*Exercise description*:
In the records, find every line with the word "BaTe" and copy it out.
(Source data)
Computed values

Task: estimate the HSE06 result for spinel CdCr2Se4 (space group Fd-3m).
Answer: clamped-ion dielectric permittivity ε(∞) 8.77, refractive index (RI) 2.96, refractive index anisotropy (Δn) 0.000, normal-incidence reflectance below the band gap 0.245 and αe 27.2 Å³ per formula unit
As measured, it has an electronic permittivity of 11.3 (spinel, 80 K) and a refractive index of 3.02 (spinel, 298 K).

Q: What does HSE06 give for Ba2SrRuO6 (space group I4/m)?
A: The clamped-ion dielectric permittivity ε(∞) is 4.91, the refractive index (RI) is 2.22, the refractive index anisotropy (Δn) is 0.047, the normal-incidence reflectance below the band gap is 0.143 and the αe is 21.0 Å³ per formula unit.

Q: What does r2SCAN and HSE06 give for alpha-Cu3(AsO4)2 (space group P21/c)?
A: The clamped-ion dielectric permittivity ε(∞) is 3.72, the ionic dielectric constant ε_ion is 6.14, the refractive index (RI) is 1.93, the refractive index anisotropy (Δn) is 0.083, the normal-incidence reflectance below the band gap is 0.100 and the αe is 16.8 Å³ per formula unit.
Measurements on it find a refractive index of 1.9 (lammerite, at 589 nm).

Task: estimate the HSE06 result for Cu2MoS4 (space group P-42m).
Answer: clamped-ion dielectric permittivity ε(∞) 5.79, refractive index (RI) 2.41, refractive index anisotropy (Δn) 0.435, normal-incidence reflectance below the band gap 0.170 and αe 21.8 Å³ per formula unit

Q: What does r2SCAN give for Y2GeO4(CO3) (space group P-1)?
A: The clamped-ion dielectric permittivity ε(∞) is 3.42, the ionic dielectric constant ε_ion is 8.15, the refractive index (RI) is 1.85, the refractive index anisotropy (Δn) is 0.082, the normal-incidence reflectance below the band gap is 0.089 and the αe is 14.0 Å³ per formula unit.

Task: estimate the r2SCAN result for Bi2Ge2O7 (space group C2/m).
Answer: clamped-ion dielectric permittivity ε(∞) 4.36, ionic dielectric constant ε_ion 15.9, refractive index (RI) 2.09, refractive index anisotropy (Δn) 0.145, normal-incidence reflectance below the band gap 0.124 and αe 20.5 Å³ per formula unit

Task: estimate the r2SCAN result for brookite (TiO2).
Answer: clamped-ion dielectric permittivity ε(∞) 6.37, ionic dielectric constant ε_ion 55.4, refractive index (RI) 2.52, refractive index anisotropy (Δn) 0.118, normal-incidence reflectance below the band gap 0.187 and αe 4.93 Å³ per formula unit
Experimentally, it has a refractive index of 2.6 (brookite, at 589 nm, single listed value) and a size of the birefringence of 0.122 (brookite, single crystal, at 589 nm). Experimentally, TiO2 (rutile, P42/mnm) has an electronic permittivity of 7 (single crystal, direction not clearly stated).

Q: What does r2SCAN and r2SCAN+rVV10 give for Ge3Sb2O9 (space group P63/m)?
A: The clamped-ion dielectric permittivity ε(∞) is 3.55, the ionic dielectric constant ε_ion is 4.76, the refractive index (RI) is 1.88, the refractive index anisotropy (Δn) is 0.067, the normal-incidence reflectance below the band gap is 0.094 and the αe is 22.6 Å³ per formula unit.

Task: estimate the HSE06 result for Ba3P4O13 (space group P-1).
Answer: clamped-ion dielectric permittivity ε(∞) 2.60, refractive index (RI) 1.61, refractive index anisotropy (Δn) 0.022, normal-incidence reflectance below the band gap 0.055 and αe 25.2 Å³ per formula unit

Q: What does HSE06 give for RbAuSe (space group Cmcm)?
A: The clamped-ion dielectric permittivity ε(∞) is 4.40, the refractive index (RI) is 2.10, the refractive index anisotropy (Δn) is 0.458, the normal-incidence reflectance below the band gap is 0.126 and the αe is 11.9 Å³ per formula unit.

Task: estimate the r2SCAN result for Ca2SnO4 (space group Pbam).
Answer: clamped-ion dielectric permittivity ε(∞) 3.66, ionic dielectric constant ε_ion 8.02, refractive index (RI) 1.91, refractive index anisotropy (Δn) 0.058, normal-incidence reflectance below the band gap 0.098 and αe 10.2 Å³ per formula unit

Task: estimate the r2SCAN and r2SCAN+rVV10 result for B2 BaTe.
Answer: clamped-ion dielectric permittivity ε(∞) 7.12, ionic dielectric constant ε_ion 15.7, refractive index (RI) 2.67, refractive index anisotropy (Δn) 0.000, normal-incidence reflectance below the band gap 0.207 and αe 12.0 Å³ per formula unit
In experiments on BaTe (Fm-3m), the refractive index is 2.44 (at 589 nm). In experiments on BaTe (rock-salt, Fm-3m), the electronic permittivity is 5.3.

Task: estimate the HSE06 result for SrCuScSe3 (space group Cmcm).
Answer: clamped-ion dielectric permittivity ε(∞) 7.05, refractive index (RI) 2.66, refractive index anisotropy (Δn) 0.231, normal-incidence reflectance below the band gap 0.205 and αe 21.8 Å³ per formula unit

Q: What does HSE06 give for CoPt3O8 (space group R-3m)?
A: The clamped-ion dielectric permittivity ε(∞) is 7.34, the refractive index (RI) is 2.71, the refractive index anisotropy (Δn) is 1.298, the normal-incidence reflectance below the band gap is 0.212 and the αe is 22.1 Å³ per formula unit.

Q: What does HSE06 give for orthorhombic CaTiO3 (space group Pnma)?
A: The clamped-ion dielectric permittivity ε(∞) is 5.01, the refractive index (RI) is 2.24, the refractive index anisotropy (Δn) is 0.008, the normal-incidence reflectance below the band gap is 0.146 and the αe is 7.61 Å³ per formula unit.
As measured, it has an electronic permittivity of 5.7 (single crystal, infrared reflectivity fit), a refractive index of 2.35 (average over directions) and a size of the birefringence of 0.017 (perovskite, at 589 nm).

Task: estimate the HSE06 result for BaSiN2 (space group Cmce).
Answer: clamped-ion dielectric permittivity ε(∞) 4.67, refractive index (RI) 2.16, refractive index anisotropy (Δn) 0.061, normal-incidence reflectance below the band gap 0.135 and αe 8.01 Å³ per formula unit

Task: estimate the r2SCAN result for La2Zr2O7 (space group Cmc21).
Answer: clamped-ion dielectric permittivity ε(∞) 4.41, ionic dielectric constant ε_ion 34.0, refractive index (RI) 2.10, refractive index anisotropy (Δn) 0.047, normal-incidence reflectance below the band gap 0.126 and αe 20.7 Å³ per formula unit

Q: What does HSE06 give for NaGaGe2O6 pyroxene?
A: The clamped-ion dielectric permittivity ε(∞) is 3.16, the refractive index (RI) is 1.78, the refractive index anisotropy (Δn) is 0.018, the normal-incidence reflectance below the band gap is 0.078 and the αe is 11.4 Å³ per formula unit.

Q: What does HSE06 give for La3InS6 (space group P21212)?
A: The clamped-ion dielectric permittivity ε(∞) is 6.58, the refractive index (RI) is 2.57, the refractive index anisotropy (Δn) is 0.062, the normal-incidence reflectance below the band gap is 0.193 and the αe is 37.8 Å³ per formula unit.

Task: estimate the HSE06 result for NaTm(SO4)2 (space group P21/m).
Answer: clamped-ion dielectric permittivity ε(∞) 2.52, refractive index (RI) 1.59, refractive index anisotropy (Δn) 0.057, normal-incidence reflectance below the band gap 0.052 and αe 12.0 Å³ per formula unit

Q: What does r2SCAN give for Zn3In2O6 (space group R3m)?
A: The clamped-ion dielectric permittivity ε(∞) is 4.46, the ionic dielectric constant ε_ion is 9.08, the refractive index (RI) is 2.11, the refractive index anisotropy (Δn) is 0.019, the normal-incidence reflectance below the band gap is 0.128 and the αe is 17.9 Å³ per formula unit.

Q: What does HSE06 give for InAlAs2 (space group R3m)?
A: The clamped-ion dielectric permittivity ε(∞) is 9.48, the refractive index (RI) is 3.08, the refractive index anisotropy (Δn) is 0.025, the normal-incidence reflectance below the band gap is 0.260 and the αe is 17.8 Å³ per formula unit.

Task: estimate the r2SCAN and r2SCAN+rVV10 result for In2GeTe6 (space group C2/c).
Answer: clamped-ion dielectric permittivity ε(∞) 11.0, ionic dielectric constant ε_ion 21.4, refractive index (RI) 3.32, refractive index anisotropy (Δn) 0.928, normal-incidence reflectance below the band gap 0.288 and αe 62.2 Å³ per formula unit

Q: What does HSE06 give for Li2PbO3 (space group C2/c)?
A: The clamped-ion dielectric permittivity ε(∞) is 4.05, the refractive index (RI) is 2.01, the refractive index anisotropy (Δn) is 0.195, the normal-incidence reflectance below the band gap is 0.113 and the αe is 7.82 Å³ per formula unit.

Task: estimate the r2SCAN result for Na5Er4Si4O16F (space group I-4).
Answer: clamped-ion dielectric permittivity ε(∞) 2.95, ionic dielectric constant ε_ion 8.30, refractive index (RI) 1.72, refractive index anisotropy (Δn) 0.014, normal-incidence reflectance below the band gap 0.070 and αe 33.1 Å³ per formula unit

Q: What does r2SCAN and r2SCAN+rVV10 give for K2GeAs2 (space group Ibam)?
A: The clamped-ion dielectric permittivity ε(∞) is 6.12, the ionic dielectric constant ε_ion is 4.29, the refractive index (RI) is 2.47, the refractive index anisotropy (Δn) is 0.661, the normal-incidence reflectance below the band gap is 0.180 and the αe is 22.7 Å³ per formula unit.

Task: estimate the HSE06 result for Li2CrF6 (space group P21/c).
Answer: clamped-ion dielectric permittivity ε(∞) 2.42, refractive index (RI) 1.55, refractive index anisotropy (Δn) 0.023, normal-incidence reflectance below the band gap 0.047 and αe 7.03 Å³ per formula unit

Q: What does HSE06 give for LiNb3O8 (space group Cm)?
A: The clamped-ion dielectric permittivity ε(∞) is 4.20, the refractive index (RI) is 2.05, the refractive index anisotropy (Δn) is 0.128, the normal-incidence reflectance below the band gap is 0.118 and the αe is 19.7 Å³ per formula unit.

Task: estimate the HSE06 result for CaTi(PO4)2 (space group C2/m).
Answer: clamped-ion dielectric permittivity ε(∞) 3.20, refractive index (RI) 1.79, refractive index anisotropy (Δn) 0.088, normal-incidence reflectance below the band gap 0.080 and αe 14.8 Å³ per formula unit

Task: estimate the HSE06 result for double perovskite Ba2ScTaO6 (space group Fm-3m).
Answer: clamped-ion dielectric permittivity ε(∞) 4.28, refractive index (RI) 2.07, refractive index anisotropy (Δn) 0.000, normal-incidence reflectance below the band gap 0.121 and αe 17.4 Å³ per formula unit

Task: estimate the r2SCAN result for K2SO3 (space group P-3m1).
Answer: clamped-ion dielectric permittivity ε(∞) 2.40, ionic dielectric constant ε_ion 4.45, refractive index (RI) 1.55, refractive index anisotropy (Δn) 0.034, normal-incidence reflectance below the band gap 0.046 and αe 8.08 Å³ per formula unit

Q: What does HSE06 give for Ca3ZnCoO6 (space group C2/c)?
A: The clamped-ion dielectric permittivity ε(∞) is 4.48, the refractive index (RI) is 2.12, the refractive index anisotropy (Δn) is 0.140, the normal-incidence reflectance below the band gap is 0.128 and the αe is 16.0 Å³ per formula unit.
(End Source data)
*Answer box*:
Task: estimate the r2SCAN and r2SCAN+rVV10 result for B2 BaTe.
In experiments on BaTe (Fm-3m), the refractive index is 2.44 (at 589 nm). In experiments on BaTe (rock-salt, Fm-3m), the electronic permittivity is 5.3.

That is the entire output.